Mathematical Models for Time Series

Mathematical Concept of Time Series ^[1]¶

Aside to exploratory data analysis, i.e. summary statistics and plots, the primary objective of time series analysis is to develop mathematical models that provide plausible descriptions for sample data. In order to provide a statistical setting for describing the characteristics of data that seemingly fluctuate in a random fashion over time, we assume a time series can be considered as the realization of random variables that are indexed over time.

Discrete Stochastic Processes¶

Random Walk ^[2]¶

Assume, that a person starts walking from the coordinate center with constant speed in $x$ -direction. At each step, however, the person decides at random either to walk 1m to the left or to the right. This is the simplest instance of a random walk. The probabilistic model for this random walk would be

Choose $n$ independent Bernoulli random variables $D_1,\dots, D_n$ that take on the values 1 and -1 with equal probability, i.e. $p=0.5$ .
Define the random variables $X_i = D_1+\dots+D_i$ for each $1\leq i\leq n$ . Then $\{X_1, X_2,\dots\}$ is a discrete stochastic process modeling the random walk.

The following Python-code computes a particular instance of this process, i.e. a time series $\{x_1,x_2,\dots\}$ . Each time this code is re-run, a new time series will display.

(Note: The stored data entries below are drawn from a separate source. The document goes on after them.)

Relaxed structures from a DFT study of Ni(CH2CHCH2) adsorbed on Ni/Si-terminated NiSi(111)

They can include metastable forms and reference structures, such as a clean host or a free molecule. Learned potentials proposed many of the starting structures, and made any amorphous part.

A slab (C3H5Ni43Si48), relaxed in rev-vdW-DF2 with the first 51 atoms held:
99
Lattice="12.2077 0 0 -3.6401 9.4845 0 0 0 25" pbc="T T F"
Si 10.925 0.632 6
Si 5.643 3.794 6
Si 0.36 6.955 6
Ni 10.224 2.833 6.214
Ni 4.942 5.995 6.214
Ni -0.341 9.156 6.214
Si 5.426 0.475 6.349
Si 0.144 3.637 6.349
Si 7.069 6.798 6.349
Si 1.746 1.488 6.425
Si 8.671 4.65 6.425
Si 3.389 7.811 6.425
Ni 3.874 2.291 6.56
Ni -1.409 5.453 6.56
Ni 5.516 8.614 6.56
Si 8.455 1.331 6.774
Si 3.172 4.492 6.774
Si -2.11 7.654 6.774
Ni 6.365 2.25 7.511
Ni 1.083 5.412 7.511
Ni 8.008 8.573 7.511
Ni -0.119 1.743 7.78
Ni 6.806 4.905 7.78
Ni 1.523 8.066 7.78
Si 9.998 2.662 8.517
Si 4.716 5.824 8.517
Si -0.567 8.985 8.517
Ni 2.372 1.702 8.731
Ni 9.297 4.863 8.731
Ni 4.015 8.025 8.731
Si 6.102 0.357 8.942
Si 4.499 2.505 8.866
Si 0.82 3.518 8.942
Si -0.783 5.667 8.866
Si 7.745 6.68 8.942
Si 6.142 8.828 8.866
Ni 8.229 1.16 9.077
Ni 2.947 4.321 9.077
Ni -2.336 7.483 9.077
Si 0.603 0.2 9.291
Si 7.528 3.361 9.291
Si 2.246 6.522 9.291
Ni 10.721 1.119 10.028
Ni 5.438 4.28 10.028
Ni 0.156 7.441 10.028
Ni 4.236 0.612 10.296
Ni -1.046 3.773 10.296
Ni 5.879 6.934 10.296
Si 2.147 1.531 11.033
Si 9.072 4.692 11.033
Si 3.789 7.854 11.033
Ni 6.725 0.561 11.227
Ni 1.453 3.723 11.233
Ni 8.355 6.882 11.248
Si 8.858 1.338 11.417
Si 3.594 4.545 11.442
Si -1.709 7.653 11.407
Si 5.17 2.378 11.47
Si -0.104 5.526 11.484
Si 6.816 8.698 11.462
Ni 0.389 0.005 11.568
Ni 7.305 3.175 11.578
Ni 2.034 6.331 11.59
Si -0.311 2.224 11.786
Si 6.584 5.385 11.771
Si 1.332 8.55 11.785
Ni 9.778 3.127 12.527
Ni -0.792 9.443 12.52
Ni 4.467 6.33 12.696
Ni 3.291 2.591 12.834
Ni -1.994 5.76 12.848
Ni 4.962 8.935 12.837
Si 6.551 0.339 13.619
Si 1.272 3.441 13.623
Si 8.19 6.583 13.63
Ni 5.73 2.505 13.704
Ni 0.399 5.661 13.733
Ni 7.409 8.837 13.661
Si 0.965 0.031 13.923
Si 7.879 3.151 13.937
Ni 6.45 4.978 13.934
Si 9.54 1.222 14.034
Ni -0.469 1.845 13.979
Si 4.238 4.338 14.015
Si 2.512 6.227 14.004
Si -1.081 7.548 14.032
Ni 1.1 8.176 13.959
Si 4.177 0.898 14.232
Si -1.107 4.036 14.253
Si 5.908 7.258 14.369
Ni 3.636 7.985 14.725
C 5.753 7.31 16.321
C 4.283 7.239 16.575
H 6.188 8.272 16.637
H 3.859 6.242 16.732
C 3.465 8.352 16.744
H 6.32 6.483 16.773
H 3.899 9.348 16.876
H 2.43 8.23 17.067

A slab (C3H5Ni43Si48), relaxed in rev-vdW-DF2 with the first 51 atoms held:
99
Lattice="12.2077 0 0 -3.6401 9.4845 0 0 0 25" pbc="T T F"
Si 10.925 0.632 6
Si 5.643 3.794 6
Si 0.36 6.955 6
Ni 10.224 2.833 6.214
Ni 4.942 5.995 6.214
Ni -0.341 9.156 6.214
Si 5.426 0.475 6.349
Si 0.144 3.637 6.349
Si 7.069 6.798 6.349
Si 1.746 1.488 6.425
Si 8.671 4.65 6.425
Si 3.389 7.811 6.425
Ni 3.874 2.291 6.56
Ni -1.409 5.453 6.56
Ni 5.516 8.614 6.56
Si 8.455 1.331 6.774
Si 3.172 4.492 6.774
Si -2.11 7.654 6.774
Ni 6.365 2.25 7.511
Ni 1.083 5.412 7.511
Ni 8.008 8.573 7.511
Ni -0.119 1.743 7.78
Ni 6.806 4.905 7.78
Ni 1.523 8.066 7.78
Si 9.998 2.662 8.517
Si 4.716 5.824 8.517
Si -0.567 8.985 8.517
Ni 2.372 1.702 8.731
Ni 9.297 4.863 8.731
Ni 4.015 8.025 8.731
Si 6.102 0.357 8.942
Si 4.499 2.505 8.866
Si 0.82 3.518 8.942
Si -0.783 5.667 8.866
Si 7.745 6.68 8.942
Si 6.142 8.828 8.866
Ni 8.229 1.16 9.077
Ni 2.947 4.321 9.077
Ni -2.336 7.483 9.077
Si 0.603 0.2 9.291
Si 7.528 3.361 9.291
Si 2.246 6.522 9.291
Ni 10.721 1.119 10.028
Ni 5.438 4.28 10.028
Ni 0.156 7.441 10.028
Ni 4.236 0.612 10.296
Ni -1.046 3.773 10.296
Ni 5.879 6.934 10.296
Si 2.147 1.531 11.033
Si 9.072 4.692 11.033
Si 3.789 7.854 11.033
Ni 6.716 0.552 11.237
Ni 1.457 3.725 11.212
Ni 8.338 6.884 11.276
Si 8.847 1.377 11.399
Si 3.596 4.515 11.437
Si -1.717 7.649 11.417
Si 6.814 8.711 11.427
Si 5.181 2.364 11.505
Si -0.114 5.521 11.506
Ni 0.388 0.013 11.576
Ni 7.307 3.184 11.596
Ni 2.029 6.322 11.569
Si -0.297 2.24 11.78
Si 6.583 5.384 11.787
Si 1.303 8.531 11.784
Ni -0.804 9.449 12.529
Ni 9.777 3.146 12.559
Ni 4.463 6.316 12.633
Ni 4.941 8.953 12.782
Ni 3.293 2.605 12.86
Ni -2.021 5.768 12.868
Si 6.49 0.151 13.598
Si 1.293 3.499 13.616
Ni 7.394 8.832 13.626
Ni 5.74 2.485 13.745
Ni 0.42 5.695 13.734
Si 8.131 6.598 13.68
Si 0.946 0.01 13.947
Si 2.541 6.417 13.938
Si 9.644 1.2 13.954
Ni -0.415 1.868 13.97
Si 7.88 3.246 13.979
Si 4.22 4.37 14.027
Ni 6.402 5.039 13.97
Si -1.115 7.551 14.034
Ni 1.069 8.18 13.978
Si 4.165 0.905 14.242
Si -1.081 4.061 14.267
Si 5.747 7.363 14.305
Ni 7.783 1.198 15.084
C 5.26 7.738 16.154
H 3.211 8.512 16.366
C 4.26 8.82 16.424
H 4.881 6.788 16.569
H 6.219 7.962 16.649
C 8.195 0.566 16.991
H 9.219 0.811 17.286
H 7.4 1.152 17.466

A slab (C3H5Ni43Si48), relaxed in rev-vdW-DF2 with the first 51 atoms held:
99
Lattice="12.2077 0 0 -3.6401 9.4845 0 0 0 25" pbc="T T F"
Si 10.925 0.632 6
Si 5.643 3.794 6
Si 0.36 6.955 6
Ni 10.224 2.833 6.214
Ni 4.942 5.995 6.214
Ni -0.341 9.156 6.214
Si 5.426 0.475 6.349
Si 0.144 3.637 6.349
Si 7.069 6.798 6.349
Si 1.746 1.488 6.425
Si 8.671 4.65 6.425
Si 3.389 7.811 6.425
Ni 3.874 2.291 6.56
Ni -1.409 5.453 6.56
Ni 5.516 8.614 6.56
Si 8.455 1.331 6.774
Si 3.172 4.492 6.774
Si -2.11 7.654 6.774
Ni 6.365 2.25 7.511
Ni 1.083 5.412 7.511
Ni 8.008 8.573 7.511
Ni -0.119 1.743 7.78
Ni 6.806 4.905 7.78
Ni 1.523 8.066 7.78
Si 9.998 2.662 8.517
Si 4.716 5.824 8.517
Si -0.567 8.985 8.517
Ni 2.372 1.702 8.731
Ni 9.297 4.863 8.731
Ni 4.015 8.025 8.731
Si 6.102 0.357 8.942
Si 4.499 2.505 8.866
Si 0.82 3.518 8.942
Si -0.783 5.667 8.866
Si 7.745 6.68 8.942
Si 6.142 8.828 8.866
Ni 8.229 1.16 9.077
Ni 2.947 4.321 9.077
Ni -2.336 7.483 9.077
Si 0.603 0.2 9.291
Si 7.528 3.361 9.291
Si 2.246 6.522 9.291
Ni 10.721 1.119 10.028
Ni 5.438 4.28 10.028
Ni 0.156 7.441 10.028
Ni 4.236 0.612 10.296
Ni -1.046 3.773 10.296
Ni 5.879 6.934 10.296
Si 2.147 1.531 11.033
Si 9.072 4.692 11.033
Si 3.789 7.854 11.033
Ni 6.712 0.56 11.244
Ni 1.443 3.719 11.221
Ni 8.377 6.886 11.231
Si 8.856 1.333 11.407
Si 3.576 4.5 11.417
Si -1.689 7.702 11.439
Si 5.172 2.377 11.465
Si -0.112 5.535 11.477
Si 6.821 8.689 11.482
Ni 0.395 0.007 11.591
Ni 7.312 3.167 11.575
Ni 2.024 6.333 11.579
Si -0.313 2.225 11.782
Si 6.614 5.386 11.786
Si 1.302 8.546 11.769
Ni 9.776 3.123 12.526
Ni 4.497 6.294 12.527
Ni 2.826 0.005 12.686
Ni 3.313 2.619 12.841
Ni -1.994 5.758 12.837
Ni 4.928 8.926 12.844
Si 6.541 0.268 13.625
Si 1.257 3.501 13.601
Si 8.2 6.611 13.624
Ni 5.754 2.52 13.671
Ni 0.44 5.674 13.715
Ni 7.329 8.828 13.725
Si 7.882 3.189 13.932
Si 2.594 6.323 13.939
Ni 1.165 8.143 13.928
Si 9.482 1.228 14.03
Ni -0.544 1.862 13.956
Si 4.257 4.392 14.029
Ni 6.456 5.011 13.979
Si -1.06 7.517 14.01
Si -2.769 9.426 14.021
Si -1.114 4.067 14.245
Si 5.822 7.204 14.247
Si 4.241 0.944 14.358
Ni 1.946 1.726 14.78
C 4.106 0.853 16.3
C 2.995 1.816 16.566
H 0.208 9.311 16.601
H 3.273 2.873 16.654
H 5.067 1.141 16.752
C 1.677 1.443 16.817
H 1.426 0.4 17.025
H 0.947 2.186 17.144

A slab (C3H5Ni43Si48), relaxed in rev-vdW-DF2 with the first 51 atoms held:
99
Lattice="12.2077 0 0 -3.6401 9.4845 0 0 0 25" pbc="T T F"
Si 10.925 0.632 6
Si 5.643 3.794 6
Si 0.36 6.955 6
Ni 10.224 2.833 6.214
Ni 4.942 5.995 6.214
Ni -0.341 9.156 6.214
Si 5.426 0.475 6.349
Si 0.144 3.637 6.349
Si 7.069 6.798 6.349
Si 1.746 1.488 6.425
Si 8.671 4.65 6.425
Si 3.389 7.811 6.425
Ni 3.874 2.291 6.56
Ni -1.409 5.453 6.56
Ni 5.516 8.614 6.56
Si 8.455 1.331 6.774
Si 3.172 4.492 6.774
Si -2.11 7.654 6.774
Ni 6.365 2.25 7.511
Ni 1.083 5.412 7.511
Ni 8.008 8.573 7.511
Ni -0.119 1.743 7.78
Ni 6.806 4.905 7.78
Ni 1.523 8.066 7.78
Si 9.998 2.662 8.517
Si 4.716 5.824 8.517
Si -0.567 8.985 8.517
Ni 2.372 1.702 8.731
Ni 9.297 4.863 8.731
Ni 4.015 8.025 8.731
Si 6.102 0.357 8.942
Si 4.499 2.505 8.866
Si 0.82 3.518 8.942
Si -0.783 5.667 8.866
Si 7.745 6.68 8.942
Si 6.142 8.828 8.866
Ni 8.229 1.16 9.077
Ni 2.947 4.321 9.077
Ni -2.336 7.483 9.077
Si 0.603 0.2 9.291
Si 7.528 3.361 9.291
Si 2.246 6.522 9.291
Ni 10.721 1.119 10.028
Ni 5.438 4.28 10.028
Ni 0.156 7.441 10.028
Ni 4.236 0.612 10.296
Ni -1.046 3.773 10.296
Ni 5.879 6.934 10.296
Si 2.147 1.531 11.033
Si 9.072 4.692 11.033
Si 3.789 7.854 11.033
Ni 6.721 0.563 11.245
Ni 1.441 3.723 11.243
Ni 8.344 6.885 11.236
Si 8.86 1.366 11.413
Si 3.576 4.534 11.412
Si -1.713 7.672 11.404
Si 6.811 8.717 11.438
Si 5.153 2.369 11.451
Si -0.113 5.53 11.489
Ni 0.378 0.018 11.58
Ni 7.301 3.161 11.569
Ni 2.024 6.335 11.589
Si -0.33 2.234 11.796
Si 6.598 5.37 11.844
Si 1.316 8.544 11.793
Ni -0.789 9.461 12.525
Ni 9.769 3.15 12.561
Ni 4.506 6.311 12.612
Ni -1.989 5.804 12.812
Ni 4.925 8.952 12.804
Ni 3.278 2.614 12.853
Si 6.542 0.221 13.636
Si 1.218 3.451 13.634
Si 8.168 6.713 13.567
Ni 5.711 2.451 13.666
Ni 0.418 5.664 13.721
Ni 7.381 8.886 13.664
Si 0.959 0.072 13.936
Si 7.846 2.996 13.931
Si 4.237 4.381 13.95
Si 9.529 1.202 14.038
Ni -0.496 1.881 13.984
Si 2.556 6.335 13.96
Si -1.074 7.575 14.041
Ni 1.135 8.159 13.984
Ni 6.428 5.022 14.139
Si 4.175 0.878 14.239
Si 5.765 7.383 14.25
Si -1.165 4.109 14.37
Ni 8.874 4.843 14.68
C 5.57 6.999 16.116
C 7.328 5.104 16.184
C 5.969 5.545 16.165
H 8.085 5.878 16.427
H 4.528 7.144 16.439
H 5.227 4.846 16.559
H 7.495 4.131 16.657
H 6.225 7.646 16.721

A slab (C3H5Ni43Si48), relaxed in rev-vdW-DF2 with the first 51 atoms held:
99
Lattice="12.2077 0 0 -3.6401 9.4845 0 0 0 25" pbc="T T F"
Si 10.925 0.632 6
Si 5.643 3.794 6
Si 0.36 6.955 6
Ni 10.224 2.833 6.214
Ni 4.942 5.995 6.214
Ni -0.341 9.156 6.214
Si 5.426 0.475 6.349
Si 0.144 3.637 6.349
Si 7.069 6.798 6.349
Si 1.746 1.488 6.425
Si 8.671 4.65 6.425
Si 3.389 7.811 6.425
Ni 3.874 2.291 6.56
Ni -1.409 5.453 6.56
Ni 5.516 8.614 6.56
Si 8.455 1.331 6.774
Si 3.172 4.492 6.774
Si -2.11 7.654 6.774
Ni 6.365 2.25 7.511
Ni 1.083 5.412 7.511
Ni 8.008 8.573 7.511
Ni -0.119 1.743 7.78
Ni 6.806 4.905 7.78
Ni 1.523 8.066 7.78
Si 9.998 2.662 8.517
Si 4.716 5.824 8.517
Si -0.567 8.985 8.517
Ni 2.372 1.702 8.731
Ni 9.297 4.863 8.731
Ni 4.015 8.025 8.731
Si 6.102 0.357 8.942
Si 4.499 2.505 8.866
Si 0.82 3.518 8.942
Si -0.783 5.667 8.866
Si 7.745 6.68 8.942
Si 6.142 8.828 8.866
Ni 8.229 1.16 9.077
Ni 2.947 4.321 9.077
Ni -2.336 7.483 9.077
Si 0.603 0.2 9.291
Si 7.528 3.361 9.291
Si 2.246 6.522 9.291
Ni 10.721 1.119 10.028
Ni 5.438 4.28 10.028
Ni 0.156 7.441 10.028
Ni 4.236 0.612 10.296
Ni -1.046 3.773 10.296
Ni 5.879 6.934 10.296
Si 2.147 1.531 11.033
Si 9.072 4.692 11.033
Si 3.789 7.854 11.033
Ni 8.367 6.866 11.246
Ni 6.716 0.568 11.285
Ni 1.43 3.737 11.256
Si 8.852 1.35 11.409
Si 3.575 4.496 11.418
Si -1.7 7.664 11.418
Si 6.838 8.693 11.438
Si 5.17 2.365 11.517
Ni 7.305 3.166 11.546
Si -0.12 5.539 11.486
Ni 0.4 0.005 11.576
Ni 2.017 6.334 11.595
Si -0.289 2.225 11.747
Si 6.573 5.38 11.798
Si 1.331 8.551 11.797
Ni -0.773 9.46 12.535
Ni 9.757 3.128 12.609
Ni 4.455 6.294 12.553
Ni 4.953 8.884 12.78
Ni 3.285 2.612 12.884
Ni -2.009 5.77 12.861
Si 8.176 6.58 13.638
Si 6.633 0.335 13.748
Si 1.224 3.444 13.665
Ni 0.4 5.655 13.733
Ni 7.421 8.804 13.657
Ni 5.773 2.581 13.76
Si 7.864 3.601 13.797
Si 0.977 0.008 13.944
Si 9.611 1.115 13.916
Ni -0.45 1.814 13.909
Si 4.169 4.403 14.049
Ni 6.305 5.145 14.006
Si 2.539 6.334 13.961
Si -1.034 7.556 14.024
Ni 1.176 8.196 13.996
Si 4.234 0.917 14.212
Si 5.808 7.312 14.247
Si -1.188 4.054 14.311
Ni 7.903 1.805 15.131
C 10.398 3.967 16.173
C 9.097 3.321 16.506
H -1.832 5.024 16.486
H -0.982 3.469 16.703
H 8.256 4 16.673
C 8.944 1.979 16.86
H 9.822 1.338 16.964
H 8.061 1.676 17.442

The function np.cumsum() computes the cumulated sum of a given vector.

import matplotlib.pyplot as plt
import numpy as np

nsamp = 10000
# Random samples d and cumulative sum x
d = np.random.choice(a=[-1,1], size=nsamp, replace=True)

x = np.cumsum(d)

# Plot
fig = plt.figure(figsize=(10, 5))
ax = fig.add_subplot(1, 1, 1)
ax.plot(x)
ax.grid()
plt.xlabel("Time")
plt.ylabel("y-deviation in [m]")

plt.show()

From the definition of the process it is clear that the following recursive definition is equivalent

X_i = X_{i-1} + D_i,\quad X_0 = 0.

(1)

If in each step a fixed constant $\delta$ is added to the series, i.e.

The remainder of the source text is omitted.